_What to produce_. The article about Gabe Marks reports that Loscalzo "explained that Marks could be competitive about this, too." List every way in which, according to the sentence that follows those words, Marks could be the best.

══ Excerpt provided ══

PULLMAN, Wash. -- During Gabe Marks' first few years on Washington State’s campus he had a bit of a problem.
“When people were winding down around 10,” Marks said, “I was starting The Lord of the Rings or trying to blast through Harry Potter.”
He’d start a book or a movie (or a trilogy of movies) around 10 p.m. Before he knew it, the sun had risen and he needed to leave for class. So he would head off to classes and then try to sneak in a nap before football practice. It wasn’t optimal but it worked, in some ways.
“Sleeping is not fun,” Marks quipped. “You’re missing stuff. ... but you’ll die if you don’t sleep.”
Marks wasn’t missing his sleep hours to that extreme. More so, it was the little things -- how his body ached before, during or after a game; how recovery took longer, that were affected. So rather than missing out on things because he was sleeping, Marks was falling short of other things because he wasn’t sleeping.
Toward the end of last season Marks’ body began to ache a bit differently than it had before. He had been hit a lot during his first and second years but not as much as he was last season. The redshirt junior was targeted 151 times and caught a conference-best 104 receptions. That means he was likely hit more than any other receiver in the conference (which is what tends to happen being a receiver in Mike Leach’s Air Raid offense).
So this past offseason Marks and Cougars strength and conditioning coach Jason Loscalzo had a very serious conversation. The two have always had a very candid relationship, one that Loscalzo said is rooted in their similar competitiveness.
Loscalzo made it very clear to Marks: He needed to make a lot of changes. Not only for himself, but also since so many players were now looking up to him. Marks’ physical edge wasn’t just going to come from gaining weight, it was going to come from all the little details that would help him maintain his best playing shape -- diet, sleep patterns, and commitment to recovery.
“Getting strong is the easy part,” Loscalzo said. “Taking care of yourself is the hard part.”
So when Loscalzo laid this out to Marks, he returned to their shared bond -- their competitive nature -- and explained that Marks could be competitive about this, too. Not only could he be the best wide receiver on the team, he could also be the best eater, the best sleeper and the best in the recovery room.
There were easy fixes for each of Marks’ issues with those minutiae.
When it came to eating Marks needed to focus on getting his meals at the football building. The chefs there made food that tasted good, which ensured that Marks would be getting what he needed nutritionally.
“They want me to put weight on,” Marks said. “But they don’t want it to be McDonalds weight or Taco Bell weight -- it doesn’t work, you can’t breathe.”
When it came to recovery, Marks needed to start making time to ice his knees and get massages. He needed to do it before he went home for the night, because once he left, the chances of him returning just for treatment were slim.
And when it came to sleeping, Marks needed to be honest with himself about not turning on Netflix or opening a book (his current read is Dan Brown’s “The Lost Symbol”) after 10 p.m.

═══
══ Records supplied ══

| Compound | System | Theory | Remark | Frozen-atom removal energy (to take neutral SiF far away with every atom frozen) [eV] |
|---|---|---|---|---|
| slab of Si(100)-(2×1) with each dimer atom capped by one H and 1.7 caps per nm² subsequently exchanged for F | recoil ejection of SiF from the surface, COM kick to SiF along the outward normal, 3 Si-Si bonds to slab, group's Si at depth 1.51 Å from topmost atom, A_cell = 1.18 nm², T = 0 K | DFT (r2SCAN) | this method missed its lab check on differences between elements' cohesive energies | 6.41 |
Calculated properties

underdense amorphous InGaZnO4 of density 4.75 g/cm³, In atom (neighbours O at 2.06, 2.07 and 2.07 Å; nearest metal Ga at 3.05 Å; 1.63 Å from the defect) with the most spin in its sphere at an O vacancy (charge +1; the missing O was bonded to 2 In and 1 Ga; nearest metals In at 1.6 Å, Ga at 1.9 Å, Zn at 2.5 Å, In at 2.8 Å and Ga at 3.0 Å); r²SCAN (remark: a learned potential made the glass; this form is never the stable one in HSE06); net s spin on the atom (in its PAW sphere) 0.063 electrons; net p spin on the atom (in its PAW sphere) 0.079 electrons; net d spin on the atom (in its PAW sphere) 0.011 electrons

compound; symmetry; system; experimental value; theory; result
rhombohedral V2Re3CoGa2; R3m; -; -; revTPSS; density of states within about 0.2 eV of the Fermi level 0.608 states/eV per atom
hexagonal Re3Mn3Pt2; P-6m2; -; -; LDA; energy of formation -0.18 eV per atom
rock-salt SnS; Fm-3m; -; volume = 24.39 Å³/atom (diffraction); GGA-PBE; volume 24.8 Å³ per atom
monoclinic GeC5Si2; Cm; -2% uniaxial deformation along [100]; -; GFN1-xTB (tight binding); "energy relative to the unstrained cell 6.093 meV/atom; uniaxial stress, positive in tension -9.877 GPa"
Calculated properties

Si(110) with H termination away from the reaction site, reaction SiH2Cl* → SiH* + HCl(g) (elimination from an adsorbed fragment; the group's Cl leaves with one of its own H atoms) at two bonded surface atoms (Si-SiH2Cl and Si-H), 1.25 nm² cell
functional: HSE06-D3(BJ)//r2SCAN+rVV10
remark: not checked against measurements
reaction barrier: 2.76 eV
reverse barrier from the adsorbed products: 0.09 eV
Ea,overall incl. desorption (largest energy increase from any state to a later one): 2.96 eV

a-SiO2 (4.1 Si-CH3/nm²), reaction HfCl4 → HfCl3* + Cl*, 1.45 nm² cell
functional: r2SCAN+rVV10
remark: this method missed its lab check on barriers; an unconfirmed saddle; may include the release of crowding strain; one patch of a glass that a learned potential made; the slab may have a lower form
activation energy from the adsorbed state: 1.92 eV
transition-state energy relative to the separated reactants: 0.99 eV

Calculated properties

Ag8In3Sn (space group Imm2); SevenNet-0 (machine-learned potential); E_form: -0.04 eV/atom
BTeF (space group R3m); r2SCAN+D3(BJ); E_form: -1.10 eV/atom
Computed values

According to GGA-PBE, the (110) surface of YAuPb in F-43m (4.8 Å film) (remark: doubtful: it includes the strain energy of another functional's geometry) has a surface energy γ of 1.01 J/m².
At the PET-MAD-S 1.6+D3(BJ) (machine-learned potential) level, the (010) surface plane of HfZrO4 in P2_1/m (d_slab = 3.4 Å) shows a surface energy γ of 1.35 J/m².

First-principles data

At the DFT-PBEsol level, an isolated Rh adatom on Rh(111) with 0.25 ML of Bi substituted into the surface layer (remark: the added element's arrangement is assumed) shows a shortest distance to an Rh atom at the transition state of the lowest-barrier hop of 2.34 angstrom, an adatom height at the transition state of the easiest hop, relative to the clean surface's outermost atom of 1.32 angstrom, a q_Bader(TS), lowest-barrier hop of -0.15 e and an adatom spin moment magnitude (Hirshfeld) at the lowest-barrier hopping saddle point of 0.00 Bohr magnetons.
First-principles data

clean (110) surface of tungsten, bis(cyclopentadienyl)dimethylhafnium adsorbed on a full inhibitor layer of butanethiol (bound by BuSH → C4H9* + S* + ½ H2; 2.7 per nm²), 1.48 nm² cell; rev-vdW-DF2//r2SCAN+rVV10 (remark: not checked against measurements); E_ads of the molecule (negative = bound) -0.69 eV
amorphous SiO2 with 4.1 F per nm², HfCl4 adsorbed, 1.45 nm² cell; optB88-vdW//r2SCAN+rVV10 (remark: not checked against measurements; one patch of a glass that a learned potential made; the slab has a lower form); E_ads of the molecule (negative = bound) -0.72 eV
Computed values

We ran M11-L on I_S in 2H-TaS2 (1 of 16 replaced) (remark: doubtful: the cells may differ in a second way, such as a distortion that only some of them made, so their differences needn't come from the stated change) and found that its average DOS within approximately ±0.4 eV of the Fermi level is 0.504 states/eV per atom.
When tetragonal Al3Ru4B2 (P4/mmm, no. 123) is calculated with DFT-HSE06, the average DOS within approximately ±0.4 eV of the Fermi level is 0.152 states/eV per atom.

Cs₂PdBi₂ (Cmcm, orthorhombic) by r2SCAN+rVV10 -> c-axis hole effective mass 0.89 m_e, effective hole mass parallel to a 2.3 m_e, hole effective mass along the b axis 3.8 m_e
CrPd₆Bi (P4/mmm, tetragonal) by r2SCAN -> EFG Vzz (Cr) -0.47 ×10²¹ V/m², asymmetry parameter η of the Cr EFG tensor 0.00, magnitude of CQ(Cr) 1.71 MHz, frequency of the uppermost Cr NQR line 0.853 MHz, EFG Vzz (Bi) 2.62 ×10²¹ V/m², asymmetry parameter η of the Bi EFG tensor 0.00
CeRu₂Ge₂ (I4/mmm, tetragonal) by r2SCAN -> heat of formation -0.72 eV atom⁻¹
Ta₂PtS₆ (C2/m, monoclinic) by HSE06 -> calculated band gap 0.00 eV
InZrS₂ (P3m1, trigonal) by r2SCAN+rVV10 -> reflectance at 450 nm 44 %, reflectance at 550 nm 31 %, reflectance at 633 nm 32 %, reflectance at 650 nm 32 %
RbUReO₆ (Imm2, orthorhombic) by r2SCAN+U -> electron effective mass for density of states calculations 2.3 m_e, effective density of states for electrons at T = 300 K 9e+19 per cm³, energy of the next same-spin conduction band above the lowest conduction band 0.02 eV, effective mass (holes) 0.94 m_e, m*_DOS,h 3.2 m_e, Nv at 300 K 1.5e+20 per cm³
Ca₈Pt₂Au₃ (Cmmm, orthorhombic) by r2SCAN -> Ca–Pt nearest-neighbor distance 3.03 angstrom, Ca–Au nearest-neighbor distance 3.08 angstrom
InCrWO₆ (P3̄1c, trigonal) by r2SCAN+U -> ab-plane effective electron mass 1.1 m_e, me* along c 1.6 m_e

First-principles data

We ran r²SCAN on monoclinic Sr2Cu(PO4)2 [C2/m] (remark: without LO-TO splitting) and found that its top optical phonon is 1127 cm-1.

Calculations on Cd_Te in Be1 Cd1 Te2 (space group I-42d) (growth conditions giving the lowest defect formation energy) with r2SCAN+rVV10 with HSE06 band edges yield a formation energy with Fermi level at valence band top (charge -4) of 13.13 eV.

According to transition-state theory on r²SCAN+rVV10 (no better than guessing on published processes), the initial uptake of tetrakis(dimethylamido)zirconium with no inhibitor on TiN(111), with a full layer of O in the places of the next N, and H on one O in three versus amorphous SiO2 with 4.1 OH per nm² (precursor at 10 Pa) (remark: this method missed its lab check on sticking probabilities; first steps on ideal surfaces, not a film's selectivity; one patch of a glass that a learned potential made; the slab has a lower form; this approach missed its lab check on selectivity; uptake on SiO2 may be too high; uptake on oxidised TiN is rough) has a log₁₀ of the uptake selectivity ratio, oxidized TiN over SiO2, at 150 °C of 0.0, a log₁₀ of the uptake selectivity ratio, oxidized TiN over SiO2, at 250 °C of 0.0 and a log₁₀ of the uptake selectivity ratio, oxidized TiN over SiO2, at 350 °C of 0.0.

Computed values

We ran r2SCAN+rVV10 on RhZrTe4 (space group C2/m, No. 12) and found that its formation energy is -0.7 eV per atom. When AlTiSe3 (space group P21/m, No. 11) is calculated with r2SCAN+U+rVV10, the formation energy is -1.1 eV per atom.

═══

_Answer to this task_.
- The best wide receiver on the team
- The best eater
- The best sleeper
- The best in the recovery room